Nonureva Really Surprised!
Mjeteconer Just perfect...
Bessie Smyth Great story, amazing characters, superb action, enthralling cinematography. Yes, this is something I am glad I spent money on.
Marva-nova Amazing worth wacthing. So good. Biased but well made with many good points.
writers_reign Overall I think the film justifies the mixed reaction it has had here. I agree with one of the posters that if you are going to set a film in Paris and SELL it on the basis that it IS set in Paris then the least you can do is to CONVINCE us that we ARE in Paris; I think the poster in question was perfectly correct to state that we might be anywhere given that roughly 90 per cent of the action occurs in the dismal, grey eponymous boarding house. That same poster speculated on what an attractive and wealthy young American would see in Shaun Dingwall's Grunewald, I would go even farther and ask what ANY woman would see in such a colorless character let alone Julie Delpy who, against all the Laws of Reason, falls madly in love with him. Life at the Villa is hardly a million laffs so that my allusion to The Lower Depths is not that far out. On the positive side the acting is uniformly excellent but the overriding impression is of Julie Delpy's fragile Dresden Sheperdess presiding over a gallery of grotesques. Maybe you should see it once for the experience.
raraavis-2 It's a totally surreal movie that did remind me of "Delicatessen". Even the peculiar pastel colors are similar. The tale? A new maid starts working at a dilapidated boarding house - a pension - in Paris, in 1913, and she gets involved with a young German artist who lives there. Her relationship with him is the central part of the plot, but the other characters add subplots in their own strange ways. The people who live there are peculiar, the owners are peculiar, the situations are peculiar... but I got caught in it and came to enjoy the faintly claustrophobic atmosphere. Drama, touches of black humor, absurdity, love and betrayal, it's got it all. Not an absolute masterpiece but well worth seeing.

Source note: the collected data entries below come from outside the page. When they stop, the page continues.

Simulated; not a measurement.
{"formula": "Sr2(CN2)Cl2", "space_group": "C2/m", "property": "point defect", "of": {"defect": "Cl on N's site"}, "method": {"name": "HSE06 supercell at one k-point, with the atoms held where r²SCAN left them after a search in PBEsol, and corrected for its size", "program": "VASP 6.6.1, with our DFT code for the band gap and the permittivities, and pydefect 0.10.1 for the correction"}, "notes": ["Charges from +2 to −4 were calculated, in a supercell of 56 atoms whose images lie 11.2 Å apart. There, at one mean-value k-point, away from Γ, VASP relaxed 27 defect structures with PBEsol, and then, with r²SCAN, the best at each charge that the defect held. A relaxation stops, often at its first step in the second functional, once it is predicted to gain under 4 meV more in the first or 8 meV in the second, and that gain is counted. One that runs out of steps may have up to 50 meV left. The size correction (after Kumagai and Oba) uses a static permittivity of 6.3 to 7.9 by axis.", "VASP then ran HSE06 on six of the defect's structures and on the perfect cell, with the atoms held. Those are the states that were stable in r²SCAN or might become so, and the hybrid hasn't tested any other charge. The valence-band top is the perfect cell's highest level, moved by r²SCAN's step from its k-point to the true top, and the gap of 5.5 eV is HSE06's by our DFT code.", "The remaining notes are on the crystal's structure and ground state.", "The gap in r²SCAN is typically 20 to 30% too narrow, by our tests."], "caution": "Some of these results are doubtful; see the notes after them.", "structure": {"cell": {"a": 9.655, "b": 4.267, "c": 7.275, "beta": 97.98}, "sites": [["Sr", "4i", 0.3179, 0, 0.2284], ["C", "2a", 0, 0, 0], ["N", "4i", 0.1151, 0, 0.946], ["Cl", "4i", 0.37, 0, 0.6488]], "relaxed_in": "r²SCAN", "starting_structure": "a measured one from the Crystallography Open Database"}, "values": {"host_band_gap_eV": 5.46, "stable_charges": null, "transition_levels": [{"charges": "+2/0", "above_valence_band_eV": null, "below_conduction_band_eV": null}, {"charges": "0/-1", "above_valence_band_eV": null, "below_conduction_band_eV": null}, {"charges": "-1/-2", "above_valence_band_eV": null, "below_conduction_band_eV": null}]}, "ground_state": {"method": "r²SCAN", "program": "our DFT code", "energy_above_hull_meV_per_atom": 0, "magnetic_order": "none"}, "notes_on_the_results": {"notes": ["The study in r²SCAN has these doubts. At a charge of +2, but for the move of the valence-band top to HSE06's, holes are bound hardly more deeply than in the perfect crystal, if at all, and may lie on the host. So that charge isn't counted. At a charge of −1, but for the move of the conduction-band bottom to HSE06's, electrons are bound hardly more deeply than in the perfect crystal, if at all, and may lie on the host. So that charge isn't counted. Whether a charge more positive than 0 is stable isn't known, since that turns on an energy that this method can't give. Whether a charge more negative than 0 is stable isn't known, since that turns on an energy that this method can't give. The hybrid ran only on its structures, so a level beside a charge of +2 and −1 isn't settled here either.", "As the Fermi level rises through the gap, the defect's charge seems to go from +2 to 0, then −1, then −2. (+2/0) isn't settled, and came out 0.42 eV above the valence-band top and 5.04 eV below the conduction-band bottom. It takes more than one electron at once (negative U), and there the charge +1 lies 0.44 eV higher. (0/−1) isn't settled, and came out 4.61 eV above the valence-band top and 0.85 eV below the conduction-band bottom. (−1/−2) isn't settled, and came out 5.24 eV above the valence-band top and 0.22 eV below the conduction-band bottom.", "Counting from the valence-band top, the study from r²SCAN's energies, in the same gap, has (+2/0) at 0.31 eV; (0/−1) at 4.46 eV; (−1/−2) at 5.15 eV. Not all of that study's levels are settled.", "At a charge of +2, it has 1 C at 1.60 Å, where N had 1 C at 1.23 Å. At a charge of 0, it has 5 Sr at 2.90 to 3.53 Å, 5 Cl at 3.04 to 3.53 Å and 1 C at 3.30 Å, where N had 1 C at 1.23 Å, 2 Sr at 2.61 Å and 1 Cl at 3.49 Å, and lies 2.7 Å off the site. At a charge of −1, with one unpaired electron and 66% of the atoms' spin on one N and one C, it has 5 Sr at 3.00 to 3.24 Å, 5 Cl at 3.07 to 3.57 Å, 1 C at 3.30 Å and 1 N at 3.60 Å, where N had 1 C at 1.23 Å and 2 Sr at 2.61 Å, and lies 3.0 Å off the site. At a charge of −2, with two unpaired electrons and 65% of the atoms' spin on one C and one N, it has 5 Sr at 3.04 to 3.12 Å, 5 Cl at 3.10 to 3.48 Å, 1 N at 3.41 Å and 1 C at 3.47 Å, where N had 1 C at 1.23 Å and 2 Sr at 2.61 Å, and lies 3.2 Å off the site, and one Sr atom has moved 0.7 Å towards the defect's site.", "At a charge of +2, HSE06 leaves a force of 0.9 eV/Å, net of any in the perfect cell, on an atom, so that state might gain up to some tenths of an eV by relaxing.", "At a charge of 0, −2 and −4 at least one starting structure didn't settle, or rearranged the whole cell, and is left out. That near the conduction-band bottom, and at so high a charge, (−1/−2) may not lie in the gap at all, given the error of the correction for the cell's size.", "Each charge's spin was chosen at a k-point that splits degenerate levels, and in PBEsol unless another came close there, so a higher one may be the true one. At a charge of 0, −1 and −2 it has moved so far that it is really an interstitial beside a vacancy. Only the nearest neighbours are listed, so longer bonds may be left out.", "HSE06 often makes so wide a gap too narrow, by a few tenths of an eV or, in the widest, by over 2 eV, so levels may lie further from one edge or both than is given, and one just inside the true gap may be missed."], "on_the_method": {"known_error": "This sort of defect wasn't checked systematically, but donors' levels deeper than 0.1 eV were 0.3 eV from measured ones on average, and anion vacancies' 0.5 eV."}}, "run_times": {"this_property": ["Our DFT code, r²SCAN single point (7 atoms, 72 k-points): 5 s on 4 vCPUs (AMD EPYC).", "Our DFT code, HSE06 single point with band energies (7 atoms, 36 k-points, bands at 3 k-points): 30 s on 16 vCPUs (Intel Xeon).", "Our DFT code, r²SCAN single point with band energies (7 atoms, 162 k-points, bands at 4 k-points): 5 s on 4 vCPUs (AMD EPYC).", "Our DFT code, r²SCAN DFPT Γ-point phonons, permittivity and Born charges with their ground state (7 atoms, 72 k-points, further k-points of its own for the field's response): 8 s on 16 vCPUs (AMD EPYC).", "pydefect, finite-size charge corrections, 37 runs: 2 to 4 s each on 4 vCPUs, summing to 95 s.", "Its runs, timed or not, include those on the perfect crystal, and the semilocal search for the defect's structures."]}}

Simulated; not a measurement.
{"formula": "Ca2Cu2Sn", "space_group": "Immm", "property": "relaxed structure and formation energy", "method": {"name": "r²SCAN", "program": "dft", "known_error": "On alloys and other crystals with few anions or none in our tests, it missed measured formation enthalpies by 0.05 eV per atom and volumes by 1.5% on average. Its competing phases and elements may have used any of our builds. Put on one zero, their energies agreed within 0.13 meV per atom in nine of ten, but about one magnetic run in fifty ended in another state."}, "notes": ["A learned potential took the relaxation's first steps, and DFT finished it. No distortion of lower symmetry was looked for, except any that an order of spins or orbitals brings, so the crystal may be unstable against one.", "The values with spin–orbit coupling rest on a further run, with no atom moved. All the others leave it out.", "The hull is built from a list of measured and predicted phases of these elements, in the same method. Most of those were relaxed by a learned potential and then loosely by DFT, which in a few left the potential's cell as it was.", "In our tests the cohesive energies of 22 transition metals missed by 0.4 eV per atom on average, and a compound carries its elements' errors in proportion.", "The states at the Fermi level are averaged over about 0.1 eV.", "The formation energy is relative to fcc Ca, fcc Cu and grey Sn.", "r²SCAN puts grey tin, the reference for Sn, about 0.1 eV per atom too far below white tin, the metal (against the real difference in Mehl et al., arXiv:2010.07168). So a metal's formation energy can be about 0.1 eV too high for each Sn atom, as our fit to measured intermetallics also finds, with a wide scatter. That changes its energy above the hull only where elemental Sn is a competing phase."], "structure": {"cell": {"a": 4.456, "b": 5.624, "c": 8.726}, "sites": [["Ca", "4i", 0, 0, 0.2997], ["Cu", "4g", 0, 0.2813, 0], ["Sn", "2b", 0, 0.5, 0.5]], "relaxed_in": "r²SCAN", "before_relaxation": {"source": "a calculated one from the Alexandria database", "space_group": "Immm", "cell": {"a": 4.456, "b": 5.758, "c": 8.743}, "sites": [["Ca", "4i", 0, 0, 0.2987], ["Cu", "4g", 0, 0.2851, 0], ["Sn", "2b", 0, 0.5, 0.5]]}}, "values": {"formation_energy_eV_per_atom": -0.389, "energy_above_hull_meV_per_atom": 71, "cohesive_energy_eV_per_atom": 3.43, "band_gap_eV": 0.0, "states_at_fermi_level_per_eV_per_atom": 0.29, "unenhanced_sommerfeld_coefficient_mJ_per_K2_per_mol_of_atoms": 0.68, "density_g_per_cm3": 4.95, "volume_Å3_per_atom": 21.87, "magnetic_order": "none", "formation_energy_with_spin_orbit_eV_per_atom": -0.389, "band_gap_with_spin_orbit_eV": 0.0, "states_at_fermi_level_with_spin_orbit_per_eV_per_atom": 0.29, "dimensions_of_bonding": 3, "is_polar": false, "nearest_neighbours_Å": {"Cu–Cu": 2.46, "Cu–Sn": 2.73, "Ca–Cu": 3.06}, "neighbours": {"Ca": "6 Cu (2 at 3.06 and 4 at 3.09 Å), 4 Sn (2 at 3.31 and 2 at 3.44 Å) and 5 Ca (1 at 3.50 and 4 at 3.69 Å)", "Cu": "2 Cu at 2.46 and 3.16 Å, 2 Sn at 2.73 Å and 6 Ca (2 at 3.06 and 4 at 3.09 Å)", "Sn": "4 Cu at 2.73 Å and 8 Ca (4 at 3.31 and 4 at 3.44 Å) [distorted icosahedron]"}, "lowest_mixture_of_other_formulas": [{"formula": "Ca2Sn", "space_group": "Pnma", "share_of_atoms": 0.6, "formation_energy_eV_per_atom": -0.766, "structure_is_from": "the Materials Project"}, {"formula": "Cu", "share_of_atoms": 0.4}], "energy_above_that_mixture_meV_per_atom": 71}, "notes_on_the_results": {"notes": ["Another structure of this formula, one from Alexandria in space group C2/c, lies 2 meV per atom below the crystal, which counts as a tie, and has nearly the same volume.", "No lower state came from starting with parallel spins.", "Its electrons could fill whole bands, but these overlap the next by at least 0.76 eV."]}, "run_times": {"relaxation_and_ground_state": ["The learned potential PET-MAD, first guess at the structure, which DFT may not use (5 atoms): 16 s on 4 vCPUs (Intel Xeon).", "r²SCAN single point, 5 runs (5 atoms): from 7 s (300 k-points, light settings) to 16 s (864 k-points) on 4 vCPUs, summing to 61 s.", "r²SCAN relaxation (5 atoms, 432 k-points, 4 steps): 21 s on 4 vCPUs (Intel Xeon).", "r²SCAN single point with band energies (5 atoms, 480 k-points, bands at 322 k-points): 25 s on 4 vCPUs (Intel Xeon).", "r²SCAN single point with density of states (5 atoms, 245 k-points, 1,960-point k-mesh for the density of states): 16 s on 4 vCPUs (Intel Xeon).", "r²SCAN+SOC single point with density of states (5 atoms, 245 k-points, 1,960-point k-mesh for the density of states): 27 s on 16 vCPUs (AMD EPYC).", "Together these used 16 vCPU-minutes."]}}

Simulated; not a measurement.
{"material": "Y in Ir at 450 K", "family": "solutes at the grain boundaries of liners, plugs and other chip metals", "design": {"metal": "Ir", "solute": "Y", "kelvin": 450}, "subject": "A solute's segregation to high-angle grain boundaries of a metal", "method": "The DFT code: r²SCAN with PAW at 420 eV and Gaussian smearing of 0.2 eV, extrapolated to none, with spin where the host is Co, and a starting spin on solutes that may keep one. One solute lies in a crystal of 96 to 128 atoms, or at one of three high-angle boundaries in a periodic bicrystal of 80 to 112. The learned potential PET-OMat (or PET-MAD, for Ti, and for O and F in Co, Mo and W) picks up to four sites at each, and DFT relaxes them. The boundaries' widths, the harmonic vibrations and the thermal expansion come from such a potential. White and Coghlan's isotherm combines the sites. Each energy is corrected, from DFT's stress, for the strain that the cell would release if the grain could swell or the boundary widen. The boundary's stiffness is the potential's.", "check_against_measurements": {"summary": "No usable free energy of one solute was found measured in any of these metals, so the checks are on others. On fourteen pairs in Cu, Ni, Al, Pt and Nb, the change between two solutes was 0.28 eV off, against 0.46 for predicting no change, and on ten in Fe it was 0.55 against 0.35, mostly since P and S were 1.1 and 0.7 eV too strong, with nearly every large change in the right direction. The measured values were about 0.6 of ours, so the error grows with the strength. Four pairs in hcp metals were checked, which is too few for a verdict. Ca and Y in Mg (−0.37 and −0.25 eV) were near the −0.32 and −0.27 that we derived from single boundaries' profiles (Mouhib 2024, whose own value from the peak is about −0.16, and Robson 2016). Co and Cr in Zr were too strong by 1.2 and 0.5 eV, against tracer diffusion's −0.07 and 0 (Corvalán Moya 2007), and the cause is unchecked. In an as-grown Ru film, which needn't be at equilibrium, one impurity that segregates in our calculation wasn't enriched at the boundaries (Wang and co-workers). Nothing checks the deepest site or the added volume, and the clean boundaries' energies, which the reports print, failed a check against hot metals, by threefold in W and Mo.", "properties": {"free energy of segregation to the boundaries": {"bar": "unchecked", "least_change_taken_as_resolved": "0.7 eV"}}, "failed": {"a clean boundary's energy": "an error in a change of 0.60 in the logarithm, against a bar of 0.30 and 0.50 for predicting no change"}}, "limits": "Three ordered boundaries stand for a polycrystal's. The sites fill independently, so solutes neither attract nor repel one another, beyond their own images 5 to 10 Å away. Whether the solute would dissolve or precipitate isn't tested. A site is set aside if the boundary rebuilds around it and stays so without the solute. In the small cell one grain can slide about 1 Å towards a solute. Such sites are kept, and their number is rough. A solute with no preference comes out near −0.05 eV, since the sites that are counted can make several monolayers. The boundaries in Ti, hcp Co and Au include twins or other boundaries of low energy, since some that are more general rebuild in the potential. r²SCAN in the DFT code gives hcp Co a fault of −75 mJ/m², against a measured 27 (Korner 1983), and magnetises Pd, which is held nonmagnetic here. The causes are unchecked. A solute with spin starts from one state in each cell, and no lower one is sought. In test cells of non-magnetic metals, of which only Cu's had a grain boundary, other starts lowered none by more than 0.13 eV, except Co in Au (0.7 eV). At the twist boundaries of Ti and hcp Co, the k-mesh lacks some of the cell's symmetry along its long axis, which the DFT code may warn of. The effect wasn't measured.", "values": [{"property": "volume that one dissolved atom adds", "value": 8.171, "unit": "Å³"}, {"property": "free energy of segregation to the boundaries", "value": -1.649, "unit": "eV"}, {"property": "segregation energy at the deepest site that was calculated", "value": -2.069, "unit": "eV"}], "free_energy_of_segregation_eV_by_kelvin": {"400": -1.658, "500": -1.641, "600": -1.625, "700": -1.608, "800": -1.591, "900": -1.574}, "report": "Ir is fcc here, with a = 3.844 Å and a bulk modulus of 377 GPa.\nIn the grain, Y (in place of one Ir, 12 neighbours at 2.78 Å and the next at 3.83) changes the volume by +8.17 Å³, or +58% of one Ir atom's. The learned potential PET-OMat relaxed that cell, and r²SCAN relaxed it further.\nThe energy to move one Y from the grain to each site, without vibrations, so that a negative one attracts it. The learned potential PET-OMat picked and first relaxed these sites, and r²SCAN in the DFT code relaxed them further wherever its forces asked for that. A site's number names a place in that clean boundary, and is the same for every solute in this metal. Its count can take in other sites that are nearly alike.\n  Σ5(210) tilt, clean 1.67 J/m² at 0 K:\n    -2.07 eV, counted as 6.1 sites/nm² (in place of one Ir, 0.0 Å from site 3, 12 neighbours at 2.90–2.94 Å and the next at 3.84)\n    -1.72 eV, counted as 12.1 sites/nm² (in place of one Ir, 0.5 Å from site 4, 15 neighbours at 2.76–3.53 Å and the next at 3.80)\n  Σ9(221) tilt, clean 1.33 J/m² at 0 K:\n    -1.15 eV, counted as 9.0 sites/nm² (in place of one Ir, 0.5 Å from site 2, with like sites only 2.72 Å apart, 11 neighbours at 2.59–3.13 Å and the next at 3.42)\n    -0.66 eV, counted as 9.0 sites/nm² (in place of one Ir, 0.4 Å from site 4, with like sites only 2.72 Å apart, 11 neighbours at 2.71–3.08 Å and the next at 3.48)\n    -0.61 eV, counted as 9.0 sites/nm² (in place of one Ir, 0.3 Å from site 3, with like sites only 2.72 Å apart, 13 neighbours at 2.72–3.46 Å and the next at 3.92)\n  Σ5(100) twist, clean 1.35 J/m² at 0 K:\n    -1.49 eV, counted as 5.4 sites/nm² (in place of one Ir, 0.0 Å from site 2, 12 neighbours at 2.83–2.90 Å and the next at 3.80)\nTo the three boundaries together, at 450 K and a quarter of a monolayer, the free energy of segregation is -1.65 eV. It would be -1.69 without the vibrations and thermal expansion, which are the learned potential's, on the structures that it relaxed.", "cells": [{"cell": "clean grain", "k_mesh": [6, 6, 6], "energy_eV": -1290461.7079003535, "stress_GPa": [[-0.1337, -0.0, -0.0], [-0.0, -0.1337, 0.0], [-0.0, 0.0, -0.1337]], "total_site_moment_bohr_magnetons": 0.0, "start_made_by": "the ideal lattice", "start_angstrom": {"symbols": ["Ir", "Ir", "Ir", "Ir", "Ir", "Ir", "Ir", "Ir", "Ir", "Ir", "Ir", "Ir", "Ir", "Ir", "Ir", "Ir", "Ir", "Ir", "Ir", "Ir", "Ir", "Ir", "Ir", "Ir", "Ir", "Ir", "Ir", "Ir", "Ir", "Ir", "Ir", "Ir", "Ir", "Ir", "Ir", "Ir", "Ir", "Ir", "Ir", "Ir", "Ir", "Ir", "Ir", "Ir", "Ir", "Ir", "Ir", "Ir", "Ir", "Ir", "Ir", "Ir", "Ir", "Ir", "Ir", "Ir", "Ir", "Ir", "Ir", "Ir", "Ir", "Ir", "Ir", "Ir", "Ir", "Ir", "Ir", "Ir", "Ir", "Ir", "Ir", "Ir", "Ir", "Ir", "Ir", "Ir", "Ir", "Ir", "Ir", "Ir", "Ir", "Ir", "Ir", "Ir", "Ir", "Ir", "Ir", "Ir", "Ir", "Ir", "Ir", "Ir", "Ir", "Ir", "Ir", "Ir", "Ir", "Ir", "Ir", "Ir", "Ir", "Ir", "Ir", "Ir", "Ir", "Ir", "Ir", "Ir"], "cell": [[11.5329, 0.0, 0.0], [0.0, 11.5329, 0.0], [0.0, 0.0, 11.5329]], "positions": [[0.0, 0.0, 0.0], [0.0, 1.92215, 1.92215], [1.92215, 0.0, 1.92215], [1.92215, 1.92215, 0.0], [0.0, 0.0, 3.8443], [0.0, 1.92215, 5.76645], [1.92215, 0.0, 5.76645], [1.92215, 1.92215, 3.8443], [0.0, 0.0, 7.6886], [0.0, 1.92215, 9.61075], [1.92215, 0.0, 9.61075], [1.92215, 1.92215, 7.6886], [0.0, 3.8443, 0.0], [0.0, 5.76645, 1.92215], [1.92215, 3.8443, 1.92215], [1.92215, 5.76645, 0.0], [0.0, 3.8443, 3.8443], [0.0, 5.76645, 5.76645], [1.92215, 3.8443, 5.76645], [1.92215, 5.76645, 3.8443], [0.0, 3.8443, 7.6886], [0.0, 5.76645, 9.61075], [1.92215, 3.8443, 9.61075], [1.92215, 5.76645, 7.6886], [0.0, 7.6886, 0.0], [0.0, 9.61075, 1.92215], [1.92215, 7.6886, 1.92215], [1.92215, 9.61075, 0.0], [0.0, 7.6886, 3.8443], [0.0, 9.61075, 5.76645], [1.92215, 7.6886, 5.76645], [1.92215, 9.61075, 3.8443], [0.0, 7.6886, 7.6886], [0.0, 9.61075, 9.61075], [1.92215, 7.6886, 9.61075], [1.92215, 9.61075, 7.6886], [3.8443, 0.0, 0.0], [3.8443, 1.92215, 1.92215], [5.76645, 0.0, 1.92215], [5.76645, 1.92215, 0.0], [3.8443, 0.0, 3.8443], [3.8443, 1.92215, 5.76645], [5.76645, 0.0, 5.76645], [5.76645, 1.92215, 3.8443], [3.8443, 0.0, 7.6886], [3.8443, 1.92215, 9.61075], [5.76645, 0.0, 9.61075], [5.76645, 1.92215, 7.6886], [3.8443, 3.8443, 0.0], [3.8443, 5.76645, 1.92215], [5.76645, 3.8443, 1.92215], [5.76645, 5.76645, 0.0], [3.8443, 3.8443, 3.8443], [3.8443, 5.76645, 5.76645], [5.76645, 3.8443, 5.76645], [5.76645, 5.76645, 3.8443], [3.8443, 3.8443, 7.6886], [3.8443, 5.76645, 9.61075], [5.76645, 3.8443,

Keersmaekers In the world of Belgian cinema, Frank Van Passel has been more than just a name for quite some years now. Both 'Manneke Pis' and 'Terug naar Oosterdonk' made an unforgettable impression and made him perhaps the most important Belgian director to walk the face of the earth. Recently, though, things grew a bit quiet around Frank Van Passel, but let there be no mistake about it: he is back. And how! A firm script by Christophe Dirickx, years of hard work by Frank Van Passel and a for a Belgian movie most extraodrinary cast (Julie Delpy, Shaun Dingwell, Hariet Walter, Jan Decleir, Dora Van der Groen and Frank Vercruysse), all these ingredients make 'Villa Des Roses' an incredible and unforgettable cinematographic experience. Though I was fairly sceptic about the mix of ingredients, the result is more than convincing. Each character receives a well-balanced attention. 'Villa Des Roses' is a must-see and I hope that audiences abroad as well as distributors worldwide will acknowledge, through this sutble masterpiece, that Belgium is more than capable of producing great cinema.
c_declercq In the great line of both Belgian cinema as well as European cinema, Frank Van Passel keeps up with the likes of Kümel and Delvaux on the one hand and maybe even the Tavianni brothers and Kieslowski on the other hand. In time, 'Villa des Roses', will prove a corner-stone experience of Belgian cinematographic capabilities, and this along with the line of traditional great names of the past (mentioned above), names that also shaped European cinema into what it is now, or better into what it should be: rich quality. One can only hope that this period of time will be a very short one, for audiences abroad shouldn't be deprived of this work of art.